At its heart, open office is a design strategy that moves space use out of hard-walled offices with doors into something less enclosed. Just how much less enclosed varies a lot from one design to the next. Regardless of panel heights, all open office designs share one baseline sustainability benefit. “Open office layouts use less materials, so there’s less embodied energy in the space because you’re not building sheetrock walls for every office,” says Chris Garvin, partner at Terrapin Bright Green, a sustainability consulting firm.
Recently, companies have been pushing the envelope on using fewer materials by “densifying,” says Garvin. Essentially, corporations are finding ways to use less space overall. This translates into smaller cubes, or no cubes at all. Long worktables where employees have X amount of linear feet allotted to them, a strategy called “benching,” and increased use of hotelling are other ways to densify a space.
Being able to fit more employees into a smaller space has the benefits of using fewer raw materials and allows mechanical systems to operate more efficiently than would have been likely for the same number of employees in a non-dense space, Garvin says.

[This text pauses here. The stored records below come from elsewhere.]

First-principles data

When Mg2Hg4S3Se3 (P2/m) is calculated with r2SCAN+D3(BJ) (remark: doubtful: it includes the strain energy of another functional's geometry), the formation energy from the elements is -0.58 eV atom⁻¹. When Sr3ZnAl3Si2 (P-62m) is calculated with PBEsol+D3(BJ), the formation energy from the elements is -0.34 eV atom⁻¹. When K2Li2ThO4 (C2/m, monoclinic) is calculated with DFT-r2SCAN, the calculated energy band gap is 3.75 eV. Measurements on Ni3Si (Pm-3m) find a formation enthalpy of -35.5 kcal/mol (298 K). We ran r2SCAN+rVV10 on Ni3Si (Fm-3m) (remark: doubtful: it includes the strain energy of another functional's geometry) and found that its formation energy from the elements is -0.38 eV atom⁻¹. We ran DFT-r2SCAN on Lu2IrNi3 (R-3m, rhombohedral) (in the Sc2IrNi3 lattice) and found that its mean distance to the closest neighbouring atom is 2.578 angstrom and its Lu-site bond length averaged over the 16 nearest neighbours is 2.928 angstrom. When K2LaBiTe4 (P2/m) is calculated with DFT-r2SCAN (remark: doubtful: two programs disagree under PBEsol), the conduction-band effective mass is 0.30 m_e. When Ba5N2S2 (C2/m, monoclinic) is calculated with DFT-PBEsol, the formation energy from the elements is -1.18 eV atom⁻¹. We ran WC on MgCuIn (I4mm) and found that its formation energy from the elements is 0.02 eV atom⁻¹.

Within DFT-LDA, AgCu3Al4 [Cmmm] (remark: doubtful: it includes the strain energy of another functional's geometry) is found to have an E_form of -0.1 eV/atom.

Cu1 Ir1 La1 [Imma, orthorhombic] was studied in GGA-PBEsol, where its E_form equals -0.5 eV/atom.

Within GGA-PBEsol, Mg1 Te4 V2 [C2/m, monoclinic] is found to have a magnetic moment per atom of 0.6 Bohr magnetons per atom.

As1 Be1 P1 Sn1 [Cc, monoclinic] was studied in GGA-PBEsol, where its harmonic average of the effective mass of holes over crystal directions equals 0.194 m_0, its Voigt–Reuss–Hill shear modulus equals 46.88 GPa, its modulus of elasticity (Hill average) equals 115.7 GPa, its Voigt-Reuss-Hill Poisson ratio ν_VRH equals 0.234, its speed of sound (longitudinal, polycrystalline) equals 5.362 km s⁻¹ and its S-wave velocity of the polycrystalline material equals 3.160 km s⁻¹.

Li₂PbO₃ (lithium metaplumbate) [C2/c, monoclinic] was studied in WC, where its theoretical minimum direct band gap equals 1.339 eV.

Within EAM (force field), Al2 Ta1 Ti3 W6 [Imm2, orthorhombic] (remark: doubtful: it relaxed to a cell whose proportions differ from the given one's by over 8%) is found to have a S-wave velocity of the polycrystalline material of 2.573 km s⁻¹ and a θD^el of 334.9 K.

Within vdW-DF-cx, Cd1 F4 In2 [I4/mmm, tetragonal] (remark: without LO-TO splitting) is found to have a highest-frequency Γ mode without LO–TO splitting of 363 cm⁻¹.

Al1 Mo1 Ni2 [P4/mmm, tetragonal] was studied in MACE-MPA-0 (machine-learned potential), where its lowest zone-center optical phonon frequency (negative if imaginary) equals 119.2 cm⁻¹.

Ag2 Cu1 Pt3 [P3̄m1, trigonal] (+2% [112̄0] uniaxial strain, lateral dimensions fixed) was studied in EAM (force field), where its strain energy equals 5.653 meV per atom and its longitudinal stress in uniaxial tension (+) or compression (−) equals 5.993 GPa.

Within PET-MAD-S 1.6 (machine-learned potential), Ba2 Br5 [Ibam, orthorhombic] is found to have an E_form of -2.3 eV/atom.

Ni2 Pt1 W1 [I4̄m2, tetragonal] was studied in r²SCAN, where its E_form equals -0.2 eV/atom.

C2 In1 Mg1 Zr4 [P6̄m2, hexagonal] was studied in DFT-LDA, where its atomic volume equals 18 A^3/atom.

Within HISS+SOC, Ba1 Hf1 O8 V2 [P3̄m1, trigonal] is found to have a theoretical Eg of 5.6 eV.

Au2 Ca1 P2 Sr1 [P3̄m1, trigonal] was studied in r²SCAN, where its atomic volume equals 22 A^3/atom.

CaPdH6 [R-3m] was studied in PET-MAD-S 1.6 (machine-learned potential), where its lowest zone-center optical phonon frequency (negative if imaginary) equals 125.0 cm⁻¹.

Within GGA-PBEsol, Au2 In1 Y2 [Cmmm, orthorhombic] is found to have a lowest zone-center optical phonon frequency (negative if imaginary) of 64.12 cm⁻¹.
DFT results

When TiVTaS<sub>6</sub> (P3m1) is calculated with LDA, the near-Fermi-level density of states (DOS, window half-width ≈ 0.2 eV) is 0.491 states/eV per atom, the spin polarization P close to the Fermi level is 5.72 % and the largest atomic spin magnetic moment is 0.731 μ_B.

| crystal | space group | system | theory | remark | formation energy [eV per atom] |
|---|---|---|---|---|---|
| Pt1 Rh1 Sc1 Sn1 | I-4m2 | - | BEEF-vdW | - | -0.86 |
| Mg2LaBiO6 | R3 | - | DFT-PBEsol | - | -2.34 |
| Pb5 Se1 Sn1 Te5 | Cm | - | MS-B86bl | doubtful: it includes the strain energy of another functional's geometry | -0.37 |
| SnSi5Ge6 | C222 | - | LAK | doubtful: it includes the strain energy of another functional's geometry | 0.07 |
| Y2In2SeS5 | Cm | - | rev-vdW-DF2 | - | -1.37 |
| F6 Na1 U1 | R-3 | - | DFT-PBEsol | - | -3.30 |
| ordered ZnP0.5As1.5 | Cmc2_1 | - | DFT-PBEsol | - | -0.04 |
| stibivanite (Sb2VO5) | C2/c | FM spin arrangement | DFT-HSE06 | doubtful: it includes the strain energy of another functional's geometry | -1.83 |
| S4 Te2 Ti3 | C2/m | - | optB88-vdW | - | -1.30 |
| C7H4F2Se | P2_1/m | - | rVV10 | - | -0.21 |
| As1 Ga1 Na1 | C2/m | - | DFT-PBEsol | - | -0.35 |
| Ti4AuIn3 | P4/mmm | - | optB88-vdW | doubtful: it includes the strain energy of another functional's geometry | -0.21 |
| Fe2 Mo1 Ni5 | I4/mmm | - | SCAN+rVV10 | doubtful: it includes the strain energy of another functional's geometry | 0.05 |
| Fe1 Na2 O6 Ru1 | R-3 | - | DFT-r2SCAN | doubtful: it includes the strain energy of another functional's geometry | -1.33 |
| As1 Br1 Se1 | P3m1 | - | vdW-DF3-opt2 | - | -0.41 |
| Br4 Cl2 Ru1 Tl2 | C2/m | - | SevenNet-l3i5 (machine-learned potential) | - | -0.72 |
| Al1 Cu1 Hg2 Te4 | Pmn2_1 | - | DFT-PBEsol | - | -0.22 |
| As1 Ba4 Hg2 P3 | P1 | P1-ordered, unlike-pair fraction 44% | DFT-HSE06 | - | -0.96 |
| Al1 Hf1 Ti1 | P6_3/mmc | - | MACE-MPA-0 (machine-learned potential) | - | -0.23 |
| Ag1 Ni2 S4 V1 | P-42m | - | PET-OMat-S (machine-learned potential) | - | -0.57 |
| Hf1 O6 Pb2 Sn1 | P4/mmm | - | RPA@r2SCAN | - | -2.17 |
| LaInGeN2O2 | P3m1 | - | MS-PBEl | - | -0.89 |
| La3 Lu1 Pt4 Sn2 | Amm2 | - | PET-OMat-S (machine-learned potential) | - | -1.11 |
| N1 Nb1 V1 | P4/nmm | - | MACE-MPA-0 (machine-learned potential) | - | -0.82 |
| As3 Li1 O8 | C2/m | - | mBEEF | doubtful: it relaxed to a cell whose proportions differ from the given one's by over 8% | -1.47 |
| Ca3 Hf1 O7 Ti1 | I4mm | - | WC | doubtful: it includes the strain energy of another functional's geometry | -3.33 |
| AlB3N3P | Amm2 | - | AM05 | doubtful: it includes the strain energy of another functional's geometry | -0.36 |
| CoPdO3 | R3 | R3 order with 62% unlike pairs | DFT (LDA) | doubtful: it includes the strain energy of another functional's geometry | -1.01 |
| Cu4 Mg3 Sn1 | I4/mmm | - | PBEsol+D3(BJ) | doubtful: it includes the strain energy of another functional's geometry | -0.10 |
| Cd1 O4 Pb2 Zn1 | Imm2 | - | rev-vdW-DF2 | - | -1.09 |
| La3GeN2 | I4/mmm | - | PET-OMat-S (machine-learned potential) | - | -1.06 |
| Cd5 S3 Se3 Zn1 | P3m1 | - | DFT-r2SCAN | - | -0.76 |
Calculated properties

r2SCAN meta-GGA run on BaSr5Zn6 (space group Cmmm) finished: average volume per atom = 30.1 Å^3/atom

That’s not to say facility managers can just pack people in like sardines and expect the sustainability benefit or even the bottom-line benefit to sell the strategy to occupants. “What that environment creates is a very strong need for these extravagant breakout areas with snacks and seating areas and couches, and also an increased number of conference rooms,” says Garvin.
Giving occupants the sense they’re getting something more in return for what they’re giving up is important in gaining acceptance of open office strategies. So is acknowledging that all work cannot take place in the open part of the open office. Some companies are going to a one-to-one or even two-to-one ratio, which means that for every employee, there is a seat or two available elsewhere in the space where they can have a meeting or take a private call, says Marlene Liriano, vice president and director of interior design with HOK. “It’s not really a real estate reduction strategy, but a recruitment and retention strategy,” she says. “It’s gives them more than they already had.”
Two years ago, JetBlue’s corporate support center took over 225,000 square feet in the MetLife building in Long Island City, N.Y., which was fitted out as open office. Using a “unified” floor plan, everybody gets pretty much the same size and design of workstation. In addition, the space has conference rooms, private chat rooms, and open collaboration space, where up to five crewmembers can get together. “That’s really key to making sure people don’t miss their offices,” says Rich Smyth, vice president of corporate real estate with JetBlue. “All those pieces have to work in concert — a little quiet area to go to when you need it, or a place where three people can go to have a conversation, rather than sitting at someone’s cubicle where it’s going to interfere with the person next to them.”